Gerald has kept us distracted with his photography hobby as he is digging into photo albums and making copies of old photos and sharing them with brothers and cousins. We cannot keep from doing considerable reminiscing as he finds yet another special person and special moment of the past.

Reading has always been one of the most pleasant distractions I can find, and I have done more than I should reading from the many books I’ve not been able to resist acquiring at the autumn book fairs that I have been a part of. I would always rather read the book of someone I know than that of a stranger although I enjoy strangers’ books also. I like thinking about the author and his/her view on the book’s topic.

At Sturgis, Kentucky, I saw the beautiful cover of Cumberland and knew I was probably going to buy it. The title instantly brought remembrances of our dear friend Chester Young and his admonition to us while visiting him and Tossie on our wedding trip that everyone ought to see the Cumberland Falls. And so, of course, we did. They were home on furlough from a mission church in Hawaii and we visited them in Tossie’s eastern Kentucky home in Jellico in 1956.

Tossie’s dad and mother had run a grocery store in town, and they still had dinnerware that had been given away to shoppers. We were given a complete set of the white dinnerware with a lovely pink tulip in the middle. There was a touch of brown. I cherished the dishes, which are all used up now. I placed them on a brown tablecloth with the large pink napkins I had bought in downtown Chicago during our engagement. This made a lovely table including the times I gathered pink smart weed from our rural roadside for the floral arrangement in the center.

Later the Youngs returned permanently to the states, and he taught history for many years at Williamsburg. An author and a minister, he was able to finish his third book with Tossie’s help before his illness stopped his writing career and eventually his life.

The setting for this novel was also the area of Kentucky where our granddaughter Leslie and her youth group has participated in teaching Vacation Bible Schools. Leslie has been enthralled with Eastern Kentucky because of those experiences.

I do not read much fiction, and I like it best when I am really reading more for the nonfiction elements than the story. I realized as I read Charles L. Roe’s historical novel this week that I probably had never read a fictional nor a nonfiction book about World War I. My knowledge of that war, which my Uncle Henry Rockenmeyer served in, was probably limited to a chapter assigned long ago perhaps in a history class. (And if I did not do my homework that day, I may not have even read a chapter on the war.) Roe had impressive ability to keep me interested and wanting to know what happened next whether I was in the Kentucky mountains or the war fields of Europe.

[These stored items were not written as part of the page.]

r²SCAN gives Rb2KInBr4 (P2/m) (-1% uniaxial strain along [001]) a lowest ω_opt(Γ) (< 0 if imaginary) of 24.99 cm^-1, an average high-frequency dielectric constant of 2.940 and a directionally averaged long-wavelength refractive index of 1.714.
r²SCAN gives SiC (#58) (P = 3 GPa) a cell parameter a of 5.068 Å, a unit cell dimension b of 5.526 Å, a unit-cell parameter c of 3.057 Å, a density of 3.111 g/cc, an avg. NN distance rNN of 1.746 Å and a smallest first-neighbour distance of carbon of 1.604 Å. Experimentally, SiC (phase not stated) at ambient pressure has a density of 3.22 g/cm³ (true density).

| Crystal | Space group | System | Functional | Remark | Result | experimental value |
|---|---|---|---|---|---|---|
| Li₂RbSb | R3m, #160 | - | HSE06 | doubtful: it includes the strain energy of another functional's geometry | E_form -0.62 eV atom⁻¹ | - |
| Ag₈TiSc | P4/m, #83 | - | optB88-vdW | - | mean atomic volume 17.5 A^3/atom | - |
| AlIn5As6 | P-31m | - | HSE06 | - | mean atomic volume 22.3 A^3/atom | - |
| AlBN₂ | P4̄m2, #115 | +2% (001) biaxial strain | r²SCAN | - | strain perpendicular to the (001) plane -1.277 % | - |
| Mo3WN2 | Pmm2 | - | RPA@r2SCAN | - | E_form -0.27 eV atom⁻¹ | - |
| WSnSrO₆ | P312, #149 | - | PBEsol | - | lowest zone-centre optic mode frequency (negative when imaginary) 71.99 1/cm; mean electronic dielectric constant ε∞ 4.226; direction-averaged n(0) 2.056; birefringence n∥ − n⊥ relative to the optic axis -0.341 | - |
| cubic mercury telluride | F4̄3m, #216 | +2.4% (001) biaxial strain, out-of-plane dimension fixed | r²SCAN | without LO-TO splitting | highest Γ-point phonon frequency 89 1/cm | HgTe (zinc blende, F-43m): highest zone-centre phonon = 116 cm⁻¹ (film, 1.5 K, resonant Raman scattering) |
| In₂AuPd₂ | P3m1, #156 | - | PBEsol | - | compression modulus 124 GPa | - |
| Al₂MgSi₂ | P3̄m1, #164 | - | r2SCAN-L | - | mean atomic volume 18.8 A^3/atom | - |
| MoLa₆O₁₂ | R3̄, #148 | +1.5% (101̄0) biaxial strain | r²SCAN | - | strain energy per atom 4.379 meV atom⁻¹; mean in-plane stress σ∥ (positive = tensile) 2.853 GPa | - |
| Ga₄BAs₅ | I4̄m2, #119 | - | PBEsol | without LO-TO splitting | highest Γ-point phonon frequency 566 1/cm | - |
| CdCsP | P6̄m2, #187 | - | PBEsol | without LO-TO splitting | highest Γ-point phonon frequency 270 1/cm | - |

I was interested in his heroine Lily and her Melungeon ancestry. I had never heard of Melungeons until a very few years ago when a friend and her sister doing family history told me about them. They were giggling over a staid uncle they thought might be amazed by their discovery. Since my friend is one of the fairest blondes I have ever known, I found it hard to think this was her ancestry, but she was proudly claiming it was, and I could not doubt her. Roe‘s take on this special mysterious medley of humanity in the Appalachians was that the earliest were descendants of the Portuguese and Spanish who came to our coasts in the early 1500s and likely intermarried with the Cherokee. Lily’s mother was Rose-of-Sharon, whose mother named her after finding that reference in Song of Solomon to the comely black beauty. Continuing that tradition, Rose-of-Sharon named her daughter the second lovely descriptive title “Lily of the Valley” but shortened it to Lily to please the family.

The brief mention of Old Christmas in the novel again reminded me of Chester Young, who first taught me about Old Christmas and, thus, caused me to greater enjoy Jesse Stuart’s writing on Old Christmas.